### Excerpt ###

Here’s a fascinating review of an even more fascinating book. All of you are familiar with Barthe’s essay “The Death of the Author.” I like here the potential contrast between the haiku and the novel, which contrast never actually eventuates apparently.
Part II returns both author and work centre-stage. Barthes investigates the emergence of writing as an intransitive activity, determined not by its object but by a “maniacal” urge in the author’s body. It focuses on the “operations” by which he (the writers considered are all male: Flaubert, Kafka, Mallarmé, Chateaubriand, Proust, etc) passes from the desire to write to creating the work. We learn about the minutiae of authors’ habits: where they write, when, at what rhythm or speed (“at a gallop”, in Proust’s case). For the writers Barthes discusses, the space of writing offers a retreat from worldly preoccupations: Flaubert asks for no more than a quiet room with “a good fire in winter and a pair of candles to light me at night”, whereas Proust favours the bed: “you can work, eat, and sleep in it”. Similarly, the time at which they choose to write often suggests a withdrawal from the world. While Barthes cites Paul Valéry as an example of an early morning writer, he devotes most space to those who wrote at night: Flaubert (sometimes), Rimbaud (once), Kafka (joyous at having written “The Judgment” in one night-time sitting) and, of course, Proust (always). The latter’s “complete inversion of day and night” leads on to a broader discussion of inversion in general as the source of a “perverse pleasure”: perhaps the reason why night work enjoys such privilege in Barthes’s imagination.
via The Preparation of the Novel by Roland Barthes reviewed by Mairéad Hanrahan – TLS.

###

> [About this task]:
According to the book review text about Barthes, which author is cited as an example of an early morning writer?

### Exercise data ###

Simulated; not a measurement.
{"formula": "Ba3Pt4In4", "space_group": "Immm", "property": "plasma frequency and Fermi velocity", "method": {"name": "r²SCAN", "program": "The DFT code and BoltzTraP2 26.3.1", "known_error": "In our tests on 28 metals, its plasma frequencies missed the measured ones by 13% in the median and were mostly too high, most of all in the magnets Fe and FeSn, at 1.7 and 2.6 times the measured."}, "notes": ["BoltzTraP2 interpolated the bands from 903 irreducible k-points. The sums over the Fermi surface are at 300 K, without spin–orbit coupling. The plasma frequency is Drude's, unscreened. All electrons are taken to have one mean free path λ, which isn't calculated. Correlations that make electrons heavier are left out."], "structure": {"cell": {"a": 4.406, "b": 8.269, "c": 15.303}, "sites": [["Ba", "2a", 0, 0, 0], ["Ba", "4j", 0.5, 0, 0.3872], ["Pt", "4h", 0, 0.227, 0.5], ["Pt", "4i", 0, 0, 0.2234], ["In", "8l", 0, 0.3058, 0.3226]], "relaxed_in": "r²SCAN", "starting_structure": "a calculated one from the Open Quantum Materials Database"}, "values": {"plasma_frequency_eV": 3.29, "rms_fermi_velocity_1e5_m_per_s": 5.37, "resistivity_times_mean_free_path_1e-16_ohm_m2": 25.2, "lowest_plasma_frequency_eV": 2.65, "highest_plasma_frequency_eV": 3.88, "resistivity_times_mean_free_path_along_best_axis_1e-16_ohm_m2": 17.7, "resistivity_times_mean_free_path_along_worst_axis_1e-16_ohm_m2": 40.9}, "ground_state": {"method": "r²SCAN", "program": "dft", "energy_above_hull_meV_per_atom": 0, "magnetic_order": "none"}, "notes_on_the_results": {"notes": ["The plasma frequency is 3.88 eV along a, 3.21 along c and 2.65 along b, with a root mean square of 3.29. On their own k-mesh, these sums have 0.36 states per eV and atom at the Fermi level.", "The resistivity times λ is 17.7 × 10⁻¹⁶ Ω m² along a, 26.2 along c and 40.9 along b, with a harmonic mean of 25.2."]}, "run_times": {"this_property": ["r²SCAN single point with band energies, 7 runs (11 atoms, 192 k-points): from 11 s (bands at 60 k-points) to 39 s (bands at 903 k-points) on 16 vCPUs (AMD EPYC), summing to 3.1 min.", "BoltzTraP2, band interpolation and Boltzmann transport, 4 runs (11 atoms, 5 bands): from 2 s (60 irreducible k-points) to 6 s (903 irreducible k-points) on 4 vCPUs (AMD EPYC), summing to 13 s.", "Together these used 50 vCPU-minutes."]}}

###

> [Output of the exercise]:
Paul Valéry